It highlights the significant risks to food flows into the UK, concluding that

 

· Failure to keep food central to Brexit negotiations could have a catastrophic impact on our food security, and on those whose jobs rely on the food industry.

 

· UK food resilience is fragile and dependent on just-in-time delivery systems that could quickly grind to a halt if border controls were re-imposed.

 

· The Government seems ambiguous at best on the question of migrant workers and how essential they are to the current working of the UK food system.

 

· The UK's current approach is imbalanced, with the specific needs of Wales, Scotland, and Northern Ireland, whose economies are highly food-dependent, being repeatedly side lined.

 

The report also shines a light on the Government's contingency plans to suspend the UK's food regulations and standards to maintain food imports in the event of a "no deal".

 

Although the report welcomes the Chequers agreement as a step forward, it outlines the Government's fundamental mistake in aiming for alignment only for farming and manufacturing, but not for retail or food service.

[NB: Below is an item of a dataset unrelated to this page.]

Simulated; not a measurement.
{"formula": "Lu5Rh3", "space_group": "P6_3/mcm", "property": "electric field gradients and quadrupole couplings", "method": {"name": "r²SCAN", "program": "dft", "known_error": "In our tests on 74 crystals, none a known magnet or with a U, 83 quadrupole couplings lay typically 10% from the measured ones, but small ones can be far off, and in four salts with nearly degenerate d orbitals Fe's Mössbauer splittings were mostly 1.6 to 3 times too large."}, "notes": ["The gradients are for atoms at rest. Vzz is the tensor's principal value of largest size. A coupling is the size of eQVzz/h, for the isotope's tabulated quadrupole moment Q (Stone, IAEA, INDC(NDS)-0833, 2021). A site's number counts its element's sites in the structure's order.", "Spin–orbit coupling is left out, which can move the gradients at and beside Lu. In our tests it moved some heavy elements' by next to nothing, and Bi's in Bi₂Se₃ by over half.", "The gradients are those of the magnetic state, whose order, uneven filling of the orbitals or slight distortion can give a site a gradient or an asymmetry that the structure's symmetry forbids. Where it makes a site's atoms differ, the largest is given. An NQR line leaves out the hyperfine field of that order, which would split it.", "The remaining notes are on the crystal's structure and ground state.", "A real form can lie above another if it is made at high pressure or temperature. DFT can also misrank two forms, as r²SCAN puts rutile above anatase, and hcp Co above bcc."], "caution": "Some of these results are doubtful; see the notes after them.", "structure": {"cell": {"a": 8.081, "c": 6.078}, "sites": [["Lu", "4d", "1/3", "2/3", 0], ["Lu", "6g", 0.2518, 0, 0.25], ["Rh", "6g", 0.6018, 0, 0.25]], "relaxed_in": "r²SCAN", "starting_structure": "a calculated one from the Materials Project"}, "values": {"sites": {"Lu1": {"Vzz_1e21_V_per_m2": 14.5, "asymmetry": 0.0, "Vzz_axis": "along c (towards a neighbouring Lu)", "isotope": "175Lu", "quadrupole_coupling_size_MHz": 1223, "highest_NQR_line_MHz": 262}, "Lu2": {"Vzz_1e21_V_per_m2": -5.77, "asymmetry": 0.76, "Vzz_axis": "at right angles to c (towards a neighbouring Rh)", "isotope": "175Lu", "quadrupole_coupling_size_MHz": 487, "highest_NQR_line_MHz": 97.8}, "Rh": {"Vzz_1e21_V_per_m2": -7.49, "asymmetry": 0.18}}}, "ground_state": {"method": "r²SCAN", "program": "dft", "energy_above_hull_meV_per_atom": 26, "magnetic_order": "ferromagnetic", "kind_of_order_is_decided_in_this_method": false}, "notes_on_the_results": {"notes": ["At Rh, a coarser mesh of k-points may change the gradient by up to a quarter, or by 0.04 × 10²¹ V/m² where it is small.", "The remaining notes are on the crystal's structure and ground state.", "The crystal lies 26 meV per atom above another structure of this formula, one built by analogy in space group P4/ncc.", "The magnetic order is undecided, since the lowest states are too close to rank with confidence. DFT often gives a metal weak moments that the real one lacks, so this one's may not be real."]}, "run_times": {"this_property": ["r²SCAN single point with electric field gradients, 2 runs (16 atoms, spin-polarised): 93 s (288 k-points) and 2.2 min (704 k-points) on 16 vCPUs (AMD EPYC)."]}}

This stance injects a fault-line into the UK food system between production and service sectors, and puts thousands of jobs at risk, with food services being by far the largest source of employment in the entire UK food chain.

 

Feeding Britain also argues that an additional, unnecessary risk is being created by the Food Standards Agency's decision to press ahead with major reform of UK food safety regulation, at a time when a stable regulatory regime should be in place as the basis of trade and Brexit negotiations. The paper provides a detailed analysis of the significance of the Regulating Our Future (ROF) reforms being undertaken by the Food Standards Agency.

 

The report makes 15 key recommendations to Government, industry, academics, and civil society, including:

 

  • The Government should initiate a Sustainable Food Security Strategy as an immediate priority.

 

  • The Government should publish thorough Brexit impact studies on the UK's agricultural and food system, and ensure that high food standards remain at the heart of any future trade deals.

 

  • There must be a firm commitment to avoiding a "no deal" Brexit that would undermine Britain's food security.

 

  • The Government should recasting the proposed Agriculture Bill as a Sustainable Food Bill to provide a new legislative framework for the food system as a whole.

 

  • The Food Standards Agency (FSA) must rethink the Regulating Our Future programme, unless it is able to provide clarification to the points raised in the report, or it should suspend ROF introduction until after Brexit.

 

  • The Department of Health and Social Care should take more of an active oversight role over the FSA, which should not be transferred to the Department for Environment Food and Rural Affairs, to maintain the FSA's independence from vested interests.